Reduced inflationary pressures
Tax and price adjustments on cigarettes, alcohol, fuel, gas and energy pushed inflation up temporarily in July and August, as expected. This did not affect the general downward trend in inflation, however. After the effects of the first and second rounds of adjustments fizzled out, the rise in consumer prices in September slowed to a year-on-year rate of 11.1 % (September 2003: 15.9 %), bringing the average rate for the first nine months of 2004 to 12.6 % (I–IX 2003: 15.5 %). The disinflation trend in place since the beginning of 2004 has been greatly supported by the upward pressure on the leu. In light of this general trend, the NBR lowered the policy rate on 2nd November, the fifth reduction in 2004. The rate was again reduced by 50 basis points, from 18.75 % to 18.25 %. All things considered, we believe inflation could be pushed to under 10 % by the end of 2004. This would make further interest rate reductions likely in the remainder of the year. For 2004 as a whole, we forecast average annual inflation of 11.8 %.
Revision of budget
The Ministry of Finance announced a revision of its deficit target for 2004 at the end of August for the second time this year. The original figure of 3 % of GDP set for 2004 as a whole was first lowered to 2.1 % in June under an agreement with the IMF and then to 1.64 % of GDP in late August. The revision of the budget was made possible mostly by above-target revenues attributable to Romania’s current dynamic economic growth and its high level of private consumption.

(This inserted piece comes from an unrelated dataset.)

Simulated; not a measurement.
{"formula": "C5H9Br4FeN2", "space_group": "P2_1", "property": "orbital make-up of the electronic states", "method": {"name": "r²SCAN+rVV10, with Löwdin's projections of the states", "program": "our DFT code", "known_error": "In our tests on 61 crystals, our DFT code and VASP agreed within 0.05 eV on a centre and 1 point on a share nine times in ten, but another choice of orbitals often changes a share by 10 to 60% of itself, and typically moves a centre by 0.1 eV, or by 0.3 for an early metal's d and 0.7 for a metal's p."}, "notes": ["Our DFT code projects the states on free atoms' orbitals, made orthogonal by Löwdin's method, and our own script averages over energy, so counts and shares are approximate.", "A shell's centre is the mean energy of the middle 80% of its filled states, over all its element's atoms, and its marks are the means around their 10% and 90% points. Its count includes its share of the bonds, so a formally empty shell has one too.", "Energies are from the valence-band top, and states are counted down to −12 eV. A shell may have gaps between its marks, so its centre is a mean and needn't be a level. Weight in a distant band can pull a mark far out, and the centre too.", "The shares of the highest filled and the lowest empty state are means over any states that are degenerate with them. Those within 0.3 eV can differ, since a flatter band nearby can outweigh that state.", "The rest of the states lies in shells that aren't named, such as most elements' outer s, or in no orbital, as between the atoms. Most metals' empty p shells aren't projected on, so their neighbours' counts and shares take in part of that weight.", "These states are calculated without spin–orbit coupling, which would split Br 4p.", "The remaining notes are on the crystal's structure and ground state.", "Without a U, the gap in r²SCAN+rVV10 of a compound with moments on an open d shell can be several times too narrow.", "r²SCAN+rVV10 can choose the wrong magnetic order, or give one to a crystal that really has none."], "caution": "Some of these results are doubtful; see the notes after them.", "structure": {"cell": {"a": 6.684, "b": 14.039, "c": 6.483, "beta": 90.06}, "sites": [["N", "2a", 0.0877, 0, 0.46], ["N", "2a", 0.1228, 0.4002, 0.4088], ["H", "2a", 0.0998, 0.0672, 0.1742], ["H", "2a", 0.0264, 0.8753, 0.8787], ["H", "2a", 0.1754, 0.1381, 0.3875], ["H", "2a", 0.2758, 0.2954, 0.248], ["H", "2a", 0.1743, 0.459, 0.7108], ["H", "2a", 0.2952, 0.0057, 0.713], ["H", "2a", 0.336, 0.0464, 0.2927], ["H", "2a", 0.43, 0.386, 0.3522], ["H", "2a", 0.3243, 0.2986, 0.5189], ["Fe", "2a", 0.2385, 0.7069, 0.2294], ["C", "2a", 0.0263, 0.9129, 0.7341], ["C", "2a", 0.0832, 0.4536, 0.5739], ["C", "2a", 0.1814, 0.0673, 0.3194], ["C", "2a", 0.159, 0.9757, 0.6518], ["C", "2a", 0.3, 0.3412, 0.381], ["Br", "2a", 0.1032, 0.2188, 0.8523], ["Br", "2a", 0.2772, 0.6945, 0.586], ["Br", "2a", 0.3988, 0.8462, 0.1173], ["Br", "2a", 0.3687, 0.5681, 0.0775]], "relaxed_in": "r²SCAN+rVV10", "starting_structure": "a measured one from the Crystallography Open Database"}, "values": {"filled_shells": {"N 2p": {"electrons_per_atom": 2.9, "centre_eV": -5.7, "lower_mark_eV": -10.1, "upper_mark_eV": -1.6}, "H 1s": {"electrons_per_atom": 0.6, "centre_eV": -5.55, "lower_mark_eV": -9.2, "upper_mark_eV": -3.4}, "Fe 3d": {"electrons_per_atom": 6.1, "centre_eV": -3.59, "lower_mark_eV": -4.4, "upper_mark_eV": -0.9}, "C 2p": {"electrons_per_atom": 2.9, "centre_eV": -5.11, "lower_mark_eV": -9.0, "upper_mark_eV": -1.0}, "Br 4p": {"electrons_per_atom": 5.5, "centre_eV": -1.3, "lower_mark_eV": -3.0, "upper_mark_eV": -0.3}}, "shares_within_0.3_eV_of_the_valence_band_top_percent": {"Br 4p": 74, "C 2p": 16, "Fe 3d": 9, "N 2p": 1, "the rest": 1}, "shares_within_0.3_eV_of_the_conduction_band_bottom_percent": {"Fe 3d": 82, "Br 4p": 16, "the rest": 1}, "shares_of_the_highest_filled_state_percent": {"Br 4p": 87, "Fe 3d": 12, "C 2p": 1, "the rest": 1}, "shares_of_the_lowest_empty_state_percent": {"Fe 3d": 84, "Br 4p": 14, "the rest": 2}}, "ground_state": {"method": "r²SCAN+rVV10", "program": "our DFT code", "energy_above_hull_meV_per_atom": 167, "magnetic_order": "antiferromagnetic"}, "notes_on_the_results": {"notes": ["What a shell has below the lowest energy that is counted, as in the 2s bands of N, O and F, is left out, so its count can be short. That limit may run through a band here, so the marks and centres of N 2p may depend on it.", "The remaining notes are on the crystal's structure and ground state.", "The crystal's relaxation moved far from the starting structure.", "Its volume ends 7% smaller than in the measured structure from which it began. The calculation leaves out thermal and zero-point expansion."]}, "run_times": {"this_property": ["Our DFT code, r²SCAN+rVV10 single point with density of states (84 atoms, 36 k-points, 180-point k-mesh for the density of states, spin-polarised): 34 min on 16 vCPUs (Intel Xeon)."]}}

The draft budget for 2005 assumes economic growth of 5.3 % and an inflation rate of 7 % at year end. The deficit target for 2005 was set at 1.5 % of GDP in spite of the planned tax reform. We consider this target to be realistic given the good prospects for growth and the related favorable development of revenues (especially VAT, excise tax and customs duties). When the election year 2004 is over, the government will also have an easier time steering a more restrictive budgetary course. The progress being made in structural reforms, especially in the privatization of ailing state-owned enterprises, will likewise ease the pressure for subsidies and allow a more disciplined approach to spending.
Outlook
There are at present no signs that the parliamentary elections will bring about a change in government. This would assure a degree of continuity in the government’s work for the first time since the collapse of the Iron Curtain. The government seems to have managed to strike a good balance between the pressures of the election year and the need for economic reform, and economic prospects are quite encouraging. The economy will outstrip the growth rates of previous years in 2004, and GDP in 2005 will even surpass the level of 1989. The downward trend in inflation will remain in place despite the need for further adjustments to prices and taxes.

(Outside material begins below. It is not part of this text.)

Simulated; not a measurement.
{"formula": "Zn4Te3Se", "space_group": "P-43m", "property": "point defect", "of": {"defect": "Li on Zn's site"}, "method": {"name": "DD-RSH-CAM supercell at one k-point, with the atoms held where r²SCAN+rVV10 left them after a search in PBEsol, and corrected for its size", "program": "VASP 6.6.1, with our DFT code for the band gap and the permittivities, and pydefect 0.10.1 for the correction", "known_error": "Four deep acceptors' levels were 0.4 to 1.2 eV deeper than measured."}, "notes": ["Charges from +1 to −1 were calculated, in a supercell of 48 atoms whose images lie 10.3 Å apart. There, at one mean-value k-point, away from Γ, VASP relaxed six defect structures with PBEsol, and then, with r²SCAN+rVV10, the best at each charge that the defect held. A relaxation stops, often at its first step in the second functional, once it is predicted to gain under 4 meV more in the first or 8 meV in the second, and that gain is counted. One that runs out of steps may have up to 50 meV left. The size correction (after Kumagai and Oba) uses a static permittivity of 10.2.", "Only the nearest neighbours are listed, so longer bonds may be left out.", "The remaining notes are on the crystal's structure and ground state.", "The gap in r²SCAN+rVV10 is typically 20 to 30% too narrow, by our tests.", "With spin–orbit coupling a gap in r²SCAN+rVV10 is usually too narrow, so it needn't be nearer the real one than the gap without."], "values": {"host_band_gap_eV": 2.53, "stable_charges": [0, -1], "transition_levels": [{"charges": "0/-1", "above_valence_band_eV": 0.08, "below_conduction_band_eV": 2.45}]}, "structure": {"cell": {"a": 5.974}, "sites": [["Zn", "4e", 0.2406, 0.2406, 0.2406], ["Te", "3c", 0, 0.5, 0.5], ["Se", "1a", 0, 0, 0]], "relaxed_in": "r²SCAN+rVV10", "starting_structure": "an ordered model of a disordered alloy, made by putting other elements into a structure from the Materials Project or the Crystallography Open Database and relaxing it with the learned potential PET-OMat"}, "ground_state": {"method": "r²SCAN+rVV10", "program": "our DFT code", "energy_above_hull_meV_per_atom": 18, "magnetic_order": "none"}, "notes_on_the_results": {"notes": ["VASP then ran DD-RSH-CAM on three of the defect's structures and on the perfect cell, with the atoms held. Those are the states that were stable in r²SCAN or might become so, and the hybrid hasn't tested any other charge. The valence-band top is the perfect cell's highest level, moved by r²SCAN's step from its k-point to the true top, and the gap of 2.5 eV is DD-RSH-CAM's by our DFT code. These values leave out spin–orbit coupling, which narrows the ground state's gap by 0.24 eV. DD-RSH-CAM's share of exact exchange falls from 100% at short range to 13% at long range, which is the inverse of the crystal's electronic permittivity, and is half way between at 0.4 Å.", "As the Fermi level rises through the gap, the defect's charge goes from 0 to −1. (0/−1) lies 0.08 eV above the valence-band top and 2.45 eV below the conduction-band bottom. No positive state was found to be stable in the gap.", "Counting from the valence-band top, the study from r²SCAN+rVV10's energies, in HSE06's gap of 2.1 eV, has (0/−1) shallow, about 0.08 eV from the valence-band top by a hydrogen-like model.", "At a charge of −1, it has 1 Se at 2.49 Å and 3 Te at 2.66 Å, where Zn had 1 Se at 2.49 Å and 3 Te at 2.62 Å. At a charge of 0, with one unpaired electron and 45% of the atoms' spin on one Te, it has 1 Se at 2.44 Å and 3 Te at 2.64 to 2.82 Å, where Zn had 1 Se at 2.49 Å and 3 Te at 2.62 Å."]}, "run_times": {"this_property": ["Our DFT code, r²SCAN DFPT permittivity and Born charges with their ground state (8 atoms, 5×5×5 k-mesh, 5×5×5 k-mesh for the density and further k-points of its own for the field's response): 55 s on 4 vCPUs (AMD EPYC).", "Our DFT code, RPA@r²SCAN dielectric matrix at one q-point with its ground state (8 atoms, 4 k-points, 890 empty bands, 150 eV screening cutoff): 13 s on 16 vCPUs (AMD EPYC).", "Our DFT code, DD-RSH-CAM single point (8 atoms, 54 k-points): 23 s on 16 vCPUs (AMD EPYC).", "Our DFT code, DD-RSH-CAM's screened stand-in single point with band energies (8 atoms, 54 k-points, bands at 1 k-point): 30 s on 16 vCPUs (AMD EPYC).", "Our DFT code, r²SCAN single point, 2 runs (8 atoms): 5 s (54 k-points) and 8 s (256 k-points) on 4 vCPUs (AMD EPYC 9R45).", "Our DFT code, r²SCAN single point with band energies, 3 runs (8 atoms): from 6 s (5×5×5 k-mesh, bands at 4 k-points) to 14 s (54 k-points, bands at 19 k-points) on 4 vCPUs, summing to 33 s.", "Our DFT code, HSE06 single point with band energies (8 atoms, 54 k-points, bands at 1 k-point): 15 s on 16 vCPUs (AMD EPYC).", "Our DFT code, r²SCAN DFPT Γ-point phonons, permittivity and Born charges with their ground state (8 atoms, 5×5×5 k-mesh, 5×5×5 k-mesh for the density and further k-points of its own for the field's response): 30 s on 16 vCPUs (AMD EPYC).", "pydefect, finite-size charge corrections, 10 runs: 2 s each on 4 vCPUs (Intel Xeon), summing to 20 s.", "Its runs, timed or not, include those on the perfect crystal, and the semilocal search for the defect's structures."]}}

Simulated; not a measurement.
{"formula": "InRuI6", "space_group": "C2", "property": "relaxed structure and formation energy", "method": {"name": "r²SCAN+rVV10", "program": "our DFT code", "known_error": "On layered crystals in our tests, it missed measured formation enthalpies by 0.08 eV per atom and volumes by 1.9% on average. Its competing phases and elements may have used any of our builds. Put on one zero, their energies agreed within 0.13 meV per atom in nine of ten, but about one magnetic run in fifty ended in another state."}, "notes": ["A learned potential took the relaxation's first steps, and DFT finished it. No distortion of lower symmetry was looked for, except any that an order of spins or orbitals brings, so the crystal may be unstable against one.", "The values with spin–orbit coupling rest on a further run, with no atom moved and the spins started along c. All the others leave it out. In our tests on six compounds, our DFT code and VASP differed by 0.01 eV per atom on average in the coupling's effect on the formation energy.", "The hull is built from a list of measured and predicted phases of these elements, in the same method. Most of those were relaxed by a learned potential and then loosely by DFT, which in a few left the potential's cell as it was.", "In our tests the cohesive energies of 22 transition metals missed by 0.4 eV per atom on average, and a compound carries its elements' errors in proportion.", "A label such as I1 counts that element's sites, in the structure's order.", "Through its 6 I, In shares edges with 3 Ru. Through its 6 I, Ru shares edges with 3 In.", "The formation energy is relative to fcc In, hcp Ru and solid I₂.", "Our list of phases has no other structure of this formula, so none was compared.", "Its two gaps alone don't show whether spin–orbit coupling has inverted the bands.", "Without a U, the gap in r²SCAN+rVV10 of a compound with moments on an open d shell can be several times too narrow.", "The magnetic orders were compared without spin–orbit coupling, which is strong on Ru, and can change which is lowest.", "r²SCAN+rVV10 can choose the wrong magnetic order, or give one to a crystal that really has none."], "caution": "Some of these results are doubtful; see the notes after them.", "structure": {"cell": {"a": 7.084, "b": 12.358, "c": 6.996, "beta": 108.96}, "sites": [["In", "2a", 0, 0, 0], ["Ru", "2a", 0, 0.6706, 0], ["I", "4c", 0.2257, 0.8231, 0.2438], ["I", "4c", 0.2337, 0.6673, 0.764], ["I", "4c", 0.2333, 0.5154, 0.2403]], "relaxed_in": "r²SCAN+rVV10", "before_relaxation": {"source": "a guess, made by putting other elements into another crystal's structure, and relaxing or resizing it with learned potentials", "space_group": "C2", "cell": {"a": 7.162, "b": 12.407, "c": 7.151, "beta": 108.77}, "sites": [["In", "2a", 0, 0, 0], ["Ru", "2a", 0, 0.6666, 0], ["I", "4c", 0.2255, 0.821, 0.2322], ["I", "4c", 0.2303, 0.6637, 0.7659], ["I", "4c", 0.2327, 0.5155, 0.2342]]}}, "values": {"formation_energy_eV_per_atom": -0.377, "energy_above_hull_meV_per_atom": 2, "cohesive_energy_eV_per_atom": 2.63, "band_gap_eV": 0.27, "gap_is_direct": false, "least_direct_gap_eV": 0.32, "density_g_per_cm3": 5.6, "volume_Å3_per_atom": 36.2, "magnetic_order": "ferromagnetic", "kind_of_order_is_decided_in_this_method": false, "net_moment_μB_per_formula_unit": 1.0, "formation_energy_with_spin_orbit_eV_per_atom": -0.367, "band_gap_with_spin_orbit_eV": 0.17, "dimensions_of_bonding": 2, "is_polar": true, "nearest_neighbours_Å": {"Ru–I": 2.69, "In–I": 2.91}, "neighbours": {"In": "6 I (4 at 2.91 and 2 at 2.92 Å) [InI₆ octahedron, angles 82 to 94°]", "Ru": "6 I (4 at 2.69 and 2 at 2.73 Å) [RuI₆ octahedron]", "I1": "1 Ru at 2.69 Å and 1 In at 2.91 Å (Ru–I–In 93°)", "I2": "1 Ru at 2.69 Å and 1 In at 2.92 Å (Ru–I–In 94°)", "I3": "1 Ru at 2.73 Å and 1 In at 2.91 Å (Ru–I–In 94°)"}, "lowest_mixture_of_other_formulas": [{"formula": "InI3", "space_group": "C2/m", "share_of_atoms": 0.5, "formation_energy_eV_per_atom": -0.614, "structure_is_by_analogy": true}, {"formula": "RuI3", "space_group": "R-3", "share_of_atoms": 0.5, "formation_energy_eV_per_atom": -0.144, "structure_is_from": "Alexandria"}], "energy_above_that_mixture_meV_per_atom": 2}, "notes_on_the_results": {"notes": ["The strongest bonds, judged by their lengths, form layers, and the shortest contact between those is I–I at 4.08 Å.", "The relaxed crystal is itself among the listed phases, one built by analogy with a form of InIrI₆.", "The magnetic order is undecided, since an order that lay near or below parallel spins in rougher runs has no final run on this structure.", "A distortion to a lower symmetry strains the crystal by up to 0.8% and shifts atoms by up to 0.05 Å, which is averaged out in the structure that is given. Before that averaging, Ru has 6 I at 2.65 to 2.74 Å.", "The band gap is indirect, from a point near k = (0.45, 0.5, −0.14) to a point near k = (0.14, 0.61, 0.42). Both edges of the gap belong to the minority spin. The least direct gap within one spin lies at a point near k = (0.49, 0.4, −0.06). Here k is in the reciprocal axes of the conventional cell."]}, "run_times": {"relaxation_and_ground_state": ["The learned potential PET-MAD, first guess at the structure, which DFT may not use (8 atoms): 20 s on 4 vCPUs (Intel Xeon).", "Our DFT code, r²SCAN+rVV10 single point, 2 runs (8 atoms): 19 s (96 k-points, light settings) and 39 s (36 k-points, spin-polarised) on 4 vCPUs (Intel Xeon).", "Our DFT code, r²SCAN+rVV10 single point, 10 runs (spin-polarised): from 11 s (8 atoms, 96 k-points, light settings) to 43 s (16 atoms, 64 k-points, light settings) on 16 vCPUs, summing to 4.7 min.", "Our DFT code, r²SCAN+rVV10 relaxation, 5 runs (spin-polarised): from 72 s (16 atoms, 80 k-points, 2 steps) to 4.5 min (8 atoms, 288 k-points, 16 steps) on 16 vCPUs (Intel Xeon), summing to 13 min.", "Our DFT code, r²SCAN+rVV10 single point with band energies, 4 runs (8 atoms, spin-polarised): from 35 s (150 k-points, bands at 30 k-points) to 98 s (150 k-points, bands at 262 k-points) on 16 vCPUs (Intel Xeon), summing to 3.6 min.", "Our DFT code, r²SCAN+rVV10+SOC single point with band energies, 2 runs (8 atoms, 48 k-points): 79 s (with a search for the band edges over many further k-points) and 91 s (bands at 20 k-points) on 16 vCPUs (Intel Xeon).", "Together these used 6.5 vCPU-hours."]}}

The government has displayed budgetary discipline on several occasions in recent years. Backed by dynamic economic growth and an increasingly efficient tax administration, it will continue to do so in the years ahead. Standard & Poors already recognized Romania’s progress in implementing economic reforms, its good growth prospects and its approaching accession to the EU by upgrading the country’s rating from BB to BB+ in September. Further progress in structural reforms and the conclusion of the EU accession negotiations could garner Romania an “Investment Grade” status as early as the beginning of 2005.